Back to register pressure. The compiler optimizations can generate code that will reassign local variables and redundant expressions into available registers (then reassign different local variables and/or redundant expressions to available registers). Depending on the data type the assignments are to the integer, FPU, SSE/AVX registers.

If you have a loop that manipulates a large number of data points per iteration then the register pressurebecomes which of these points and redundant expressions are to be placed into which register and then which get reassigned later in the loop. Too many points too few registers.

If you can identify data (and expressions manipulating those data) in the loop that are independent of other data and expressions (or very loosly dependent), then the loop can bedivide into two loops, each to be perform part of the computation. Then those two loops can each be examined to see if they can be divided,... Each reduction of code in the loop decreases the register pressure. N.B. I should mention that compiler optimizations has come a long way, and for some (a few) loops it will automaticaly breakup one loop into multiple loops.

When loop division is possible, then consider how you lay out your data such that it becomes suitable for vectorization.

Caution -- The decision for layout for vectorization cannot be made by looking at a single loop. You must look at the overall effect on the program as improving vectorization in one area can decrease vectorization in other areas. (no simple solution to this conflict of interests.)

For vectorization and register pressure consider

do i=1,n
do j=1,m
a(j,i) = b(j,i) * c(j,i) ! inner index first
end do
end do

In FORTRANadjacent indecies on theleft most index are usually in adjacent memory and therefore loops passing over those arrays in that manner (left most varying fastest)are good candidates for vectorization. IOW, if m=1000 and the array types were REAL(4) then the compiler may generate code to perform the inner statement on 4 variables at once and reduce the inner loop iteration count to 250 times. Then the compiler may unroll the loop, not to reduce the code expense of incrimenting and testing the loop counter, but to overlap the memory fetches and stores with multiplication. To do this bit of magic the compiler will use registers (SSE or AVX). pseudo code:

loop:
xmm0 = b(index) ! fetch 4 floats from b
xmm1 =c(index) !while above is fetching, fetch from c
xmm2 = b(index+4) ! fetch 4 floats from b
xmm3 =c(index+4) !while above is fetching, fetch from c
xmm4 = b(index+8) ! fetch 4 floats from b
xmm5 =c(index+8) !while above is fetching, fetch from c
xmm6 = b(index+12) ! fetch 4 floats from b
xmm7 =c(index+12) !while above is fetching, fetch from c
xmm0 = xmm0 * xmm1 !first fetch likely completeby now (data ready in xmm0 and xmm1)
! above is 4 multiplications at one time
xmm2= xmm2 * xmm3 ! while the above multiplication is working start the next
a(index) = xmm0 ! interleave store with multiply
xmm4 = xmm4 * xmm5 ! next multiply
a(index+4) = xmm2
xmm6 = xmm6 * xmm7
a(index+8) = xmm4
a(index+12) = xmm6
index = index + 16
if(index .lt. limit) goto loop

Something like the above will be generated.

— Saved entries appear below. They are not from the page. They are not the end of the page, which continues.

Relaxed surfaces of BaLa4Si3 (I4/mcm)

Miller indices refer to the conventional cell with roughly a = 8.2 Å, c = 14.5 Å. A slab's termination, or an adsorbate's site, needn't be the most stable one. Unless it was free, the lattice is the bulk crystal's, which may come from another functional.

A (100) slab (6 Ba, 24 La and 18 Si atoms), relaxed in r2SCAN:
48
Lattice="8.1623 0 0 0 14.1605 0 0 0 26.8767" pbc="T T F"
La 2.566 2.217 8.229
La 5.596 4.864 8.229
La 5.596 9.297 8.229
La 2.566 11.944 8.229
Si 4.564 0 8.625
Si 3.598 7.08 8.625
Ba 7.767 0 8.657
Ba 0.395 7.08 8.657
Si 0 3.54 9.543
Si 0 10.62 9.543
Si 2.867 0 10.281
Si 5.295 7.08 10.281
La 5.472 2.094 10.805
La 2.69 4.986 10.805
La 2.69 9.175 10.805
La 5.472 12.066 10.805
La 1.366 2.078 11.985
La 6.796 5.002 11.985
La 6.796 9.159 11.985
La 1.366 12.082 11.985
Si 7.299 0 12.516
Si 0.863 7.08 12.516
Ba 4.081 0 13.438
Si 4.081 3.54 13.438
Ba 4.081 7.08 13.438
Si 4.081 10.62 13.438
Si 0.863 0 14.36
Si 7.299 7.08 14.36
La 6.796 2.078 14.892
La 1.366 5.002 14.892
La 1.366 9.159 14.892
La 6.796 12.082 14.892
La 2.69 2.094 16.072
La 5.472 4.986 16.072
La 5.472 9.175 16.072
La 2.69 12.066 16.072
Si 5.295 0 16.596
Si 2.867 7.08 16.596
Si 0 3.54 17.333
Si 0 10.62 17.333
Ba 0.395 0 18.219
Ba 7.767 7.08 18.219
Si 3.598 0 18.252
Si 4.564 7.08 18.252
La 5.596 2.217 18.648
La 2.566 4.864 18.648
La 2.566 9.297 18.648
La 5.596 11.944 18.648

A (112) slab (6 Ba, 24 La and 18 Si atoms), relaxed in r2SCAN:
48
Lattice="9.1346 0 0 0 11.5432 0 0 0 29.2207" pbc="T T F"
Ba 5.749 0.079 7.687
La 2.043 6.657 8.856
La 7.331 8.36 8.881
La 1.791 10.644 8.891
Si 4.291 8.783 9.077
Si 3.58 1.587 9.902
La 6.331 3.125 10.01
Si 3.463 4.073 10.016
Si 8.083 11.48 10.126
Si 8.273 5.758 10.277
La 0.629 2.862 10.438
Si 2.777 8.681 11.017
La 5.23 6.64 11.31
La 5.237 10.719 11.376
La 8.813 8.657 11.742
Ba 2.029 0.015 12.521
Ba 2.005 5.78 12.457
La 3.984 2.912 12.929
La 7.52 0.844 13.268
La 7.513 4.913 13.321
Si 0.768 2.874 13.606
La 2.933 8.654 14.36
Si 4.585 0.011 14.61
Si 4.585 5.761 14.61
Si 0.018 7.428 14.61
Si 0.018 9.897 14.61
La 6.238 8.654 14.861
Si 8.403 2.874 15.615
La 1.657 4.913 15.9
La 1.65 0.844 15.952
La 5.186 2.912 16.291
Ba 7.142 0.015 16.7
Ba 7.165 5.78 16.763
La 0.357 8.657 17.478
La 3.933 10.719 17.845
La 3.94 6.64 17.911
Si 6.394 8.681 18.204
La 8.541 2.862 18.782
Si 0.898 5.758 18.944
Si 1.088 11.48 19.095
La 2.839 3.125 19.211
Si 5.708 4.073 19.205
Si 5.59 1.587 19.319
Si 4.879 8.783 20.143
La 1.839 8.36 20.34
La 7.38 10.644 20.33
La 7.128 6.657 20.365
Ba 3.422 0.079 21.533

A (102) slab (8 Ba, 32 La and 24 Si atoms), relaxed in r2SCAN with the first 32 atoms held:
64
Lattice="8.1623 0 0 0 21.6105 0 0 0 25.0639" pbc="T T F"
La 5.538 6.811 10.574
Si 4.954 9.938 10.623
La 2.624 17.617 10.574
Si 3.208 20.743 10.623
La 1.457 1.822 11.051
La 6.705 12.628 11.051
Si 4.081 3.876 11.195
Ba 0 9.279 11.195
Si 4.081 14.681 11.195
Ba 0 20.084 11.195
La 1.457 5.93 11.339
La 6.705 16.735 11.339
La 5.538 0.941 11.815
Si 3.208 8.619 11.767
La 2.624 11.746 11.815
Si 4.954 19.425 11.767
La 6.705 3.729 13.248
La 1.457 14.534 13.248
Si 7.289 6.855 13.297
Si 0.873 17.661 13.297
La 5.538 9.545 13.725
La 2.624 20.35 13.725
Si 0 0.793 13.869
Ba 4.081 6.196 13.869
Si 0 11.599 13.869
Ba 4.081 17.001 13.869
La 2.624 2.847 14.013
La 5.538 13.652 14.013
Si 0.873 5.537 14.441
Si 7.289 16.342 14.441
La 1.457 8.663 14.49
La 6.705 19.469 14.49
Ba 4.179 1.486 7.727
Ba 3.983 12.291 7.727
La 6.78 9.717 8.028
La 1.383 20.523 8.028
Si 0.877 2.048 8.069
Si 7.285 12.853 8.069
La 2.334 4.732 8.561
La 5.829 15.537 8.561
Si 0.055 6.943 8.758
La 2.616 8.844 8.769
Si 8.107 17.748 8.758
La 5.546 19.649 8.769
Si 7.239 0.837 9.145
La 6.836 3.956 9.08
Si 0.923 11.643 9.145
La 1.326 14.762 9.08
Si 5.004 3.832 15.919
Si 3.158 14.637 15.919
La 5.407 0.713 15.984
La 2.755 11.519 15.984
La 6.698 6.631 16.295
Si 4.136 8.532 16.306
La 1.465 17.436 16.295
Si 4.026 19.337 16.306
La 6.415 10.743 16.503
La 1.747 21.548 16.503
Si 3.204 2.621 16.994
La 2.698 5.757 17.036
Si 4.958 13.427 16.994
La 5.464 16.563 17.036
Ba 8.065 3.184 17.337
Ba 0.098 13.989 17.337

Note that the FORTRAN do loop did not indicate use ofregisters but the compiler must generate code touse the registers. The above simple loop (pseudo code)was using 1/2 of the available SSE registers. Generally speaking, the more code in the loop, theharder it is to efficiently use the registers in a manner that overlays memory(cache) fetch and stores with arithmatic operations.

Paying attention to theseissues now (something you may not be eager to do now) could have an impact of 2x or more on performance of code. So you have to ask yourself: How many hours will you or your users be waiting for results? (Through the lifetime of this program.) Now weigh this againstyour efforts to do the program well.

Jim Dempsey

TimP · ‎06-23-2011

In addition to the question of register pressure for loops which combine many operations, there is the question of how many simultaneous read and write streams (distinct sequences of cache lines) are supported by the hardware. Write performance begins to degrade beyond 8 streams (from Woodcrest on). If you store at most 8 results per loop trip, with sequential storage (first subscript incrementing by 1), there would be no problem. Beyond that, you should pay closer attention.